TASK BRIEF
In the records below, find each line that holds "shortest" and return it.

Stored data entries
---
First-principles data

[LDA] SrHfS3 (Pm-3m): volume = 23.0 Å³/atom
[PET-OMat-S (machine-learned potential)] intermetallic ScTaTi4 (F-43m): lowest optical phonon at the zone centre (negative if imaginary) = -109.2 cm⁻¹
[optB88-vdW] InBNP (P3m1): density of states within about 0.2 eV of the Fermi level = 0.201 states/eV per atom, mean Fermi velocity = 9.470 10⁵ m/s
[PBEsol] sodium lithium sulfide (Na3LiS4) (P-6m2), -3% uniaxial deformation along [0001], cell otherwise fixed: mean distance to the nearest neighbour = 2.462 Å, shortest distance from Li to its first shell of neighbours = 2.709 Å, longest distance from Li to its first shell of neighbours = 2.709 Å
[SCAN] In3PSb2 (Cmmm) (remark: doubtful: it includes the strain energy of another functional's geometry): energy relative to the I4/mmm order = 12.85 meV/atom
[r2SCAN+rVV10] Pb2MgS2Se (P-3m1), (0001) biaxial strain, ε = +2%: volume = 24.7 Å³/atom
[HSE06] PbS2O5 (P21/c), on the lattice of PbSe2O5: calculated smallest direct gap = 5.153 eV
[PBEsol] GeSi3 (P3m1), under 2 GPa: lowest optical phonon at the zone centre (negative if imaginary) = 74.97 cm⁻¹
[PBEsol] cristobalite-type BPO4 (I-4), +1.6% biaxial strain in the (001) plane: energy relative to the unstrained cell = 0.903 meV/atom, mean in-plane stress, positive in tension = 1.304 GPa
[PBE+U] Ag2MnGe2O6 (Fdd2): net moment = 0.46 μB/atom
[PET-OMAD-S (machine-learned potential)] yttrium indium gallium oxide (YInGa2O6) (Cm), uniaxial strain ε = -1.2% along [100]: energy relative to the unstrained cell = 0.639 meV/atom, uniaxial stress, positive in tension = -1.327 GPa
[PBE] Ga3N2Sb (P3m1): density = 5.857 g/cm³, mean distance to the nearest neighbour = 2.104 Å, lattice constant a = 3.205 Å, lattice constant c = 11.44 Å, mean distance from the N site to its 4 nearest neighbours = 1.975 Å
[r2SCAN] 19H-SiC (P3m1), (0001) biaxial strain, ε = +3%: volume = 10.9 Å³/atom; vs experiment: unstrained SiC (P3m1): volume 10.34 Å³/atom (diffraction)
[r2SCAN] CrTaO3F2 (Cmcm): net moment = 0.43 μB/atom
[rev-vdW-DF2] W2O3S3 (Cmm2): lattice constant a = 7.167 Å, lattice constant b = 8.984 Å, lattice constant c = 5.782 Å, density = 4.567 g/cm³, mean distance to the nearest neighbour = 1.991 Å, shortest distance from O to its first shell of neighbours = 1.724 Å
[PET-OMAD-S (machine-learned potential)] HfZrTiN3 (P-6m2): energy of formation = -1.87 eV/atom
[TPSS] Li5ZrNAs2 (P4/mmm): volume = 15.4 Å³/atom
[AM05] PbCdSeTe (R3m): energy of formation = -0.43 eV/atom
[HSE06@PBE] Ba2BiTaO6 (I4/m), -1.2% uniaxial strain along [001]: calculated band gap = 3.74 eV; vs experiment: Ba2BiTaO6 (R-3): band gap 3.2 eV (film, 40 nm, optical absorption)
[r2SCAN] scandium indium nitride (Sc2InN3) (P-3m1), uniaxial strain ε = -2% along [0001]: energy relative to the unstrained cell = 5.401 meV/atom, uniaxial stress, positive in tension = -7.286 GPa
[LDA] BiAsPI (P3m1): density of states within about 0.4 eV of the Fermi level = 0.379 states/eV per atom
[PBEsol] Ag2GeS3 (Cc) (remark: doubtful: the gap is so narrow that the bands may be inverted): hole mass (harmonic mean over directions) = 0.224 m_e
[PBE] intermetallic Na4MgAu (I422), (110) biaxial strain, ε = +1.5%: calculated band gap = 0.00 eV
[PET-MAD-S 1.6 (machine-learned potential)] sphalerite ZnSe, (001) biaxial strain, ε = +3.6%: energy relative to the unstrained cell = 14.16 meV/atom, mean in-plane stress, positive in tension = 2.670 GPa
[PBEsol] LuScO3 (R3m), +1.5% uniaxial strain along [0001] (remark: without LO-TO splitting): top optical phonon = 610 cm-1
[PBE] SnPO3 (P21/c): mean electron mass = 1.23 m_e
[HSE06] CrSBr, freestanding sheet: electron affinity = 5.32 eV
[MACE-MPA-0 (machine-learned potential)] lead titanium ruthenium oxide (Pb2TiRuO6) (P4/mmm) (remark: without LO-TO splitting): top optical phonon = 621 cm-1
[PBE+D3(BJ)] WSeTe (P63mc), -1.5% biaxial strain in the (0001) plane: lowest optical phonon at the zone centre (negative if imaginary) = 28.34 cm⁻¹, mean electronic relative permittivity = 15.24
[PBE] Ge2Sn2S2TeSe (Pmm2): energy of formation = -0.23 eV/atom
[PBE] SnGe2SiO8 (Pmmm), (001) biaxial strain, ε = -1.5%: longest distance from O to its first shell of neighbours = 1.967 Å, strain normal to the (001) plane = 0.366 %
[PBEsol] fluorite-type MgF2 (Fm-3m) (remark: without LO-TO splitting): top optical phonon = 393 cm-1; vs experiment: MgF2 (P42/mnm): highest zone-centre phonon 515 cm⁻¹ (polarized Raman scattering at room temperature)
---
RESULT FOR THIS TASK
[PBEsol] sodium lithium sulfide (Na3LiS4) (P-6m2), -3% uniaxial deformation along [0001], cell otherwise fixed: mean distance to the nearest neighbour = 2.462 Å, shortest distance from Li to its first shell of neighbours = 2.709 Å, longest distance from Li to its first shell of neighbours = 2.709 Å
[rev-vdW-DF2] W2O3S3 (Cmm2): lattice constant a = 7.167 Å, lattice constant b = 8.984 Å, lattice constant c = 5.782 Å, density = 4.567 g/cm³, mean distance to the nearest neighbour = 1.991 Å, shortest distance from O to its first shell of neighbours = 1.724 Å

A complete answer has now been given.